The patent at issue is US Patent 7,030,781 B2, and the USPTO’s ruling struck down all but two claims of that patent for lack of novelty, on the basis of evidence showing that public technical reports described a “Smart Bus system” that used the same methods described in the patent as far back as 1992.
Meanwhile in Canada, a company named Dovden Investments has been filing numerous patent infringement actions, pertaining to similar technologies. According to Alan Macek, in a post on Slaw from June 21, “Dovden Investments has started about 28 patent infringement actions in the last twelve months amounting to about 35% of patent actions started during that period”, and it appears that it has started seven more actions over the last few days.
A quick search of Canadian patents with the word “dovden” yielded six patents. In two of them, the named applicant is a US company named, you guessed it: Arrival Star, Inc.

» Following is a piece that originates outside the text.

ωB97X-D3(BJ) gives gaseous BrO2⁺ (singlet, cation of: bromine dioxide) a Hirshfeld charge on the Br atom of 0.99 e and a Hirshfeld charge on each O atom of 0.01 e.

In the other four, the applicant is a US company named Global Research Systems, Inc. The named inventor in all six Canadian patents is Martin Kelly Jones, the same inventor of the “throttled” US patents.
I haven’t compared the Canadian patents to the impugned US patent in detail, but the abstract of at least one of them (Canadian Patent 2,528,647) is almost identical to the abstract of the US patent. This does not necessarily mean that the Canadian patent is also invalid, but if the two indeed disclose the same invention, then the prior art from 1992 might as well invalidate the Canadian patent.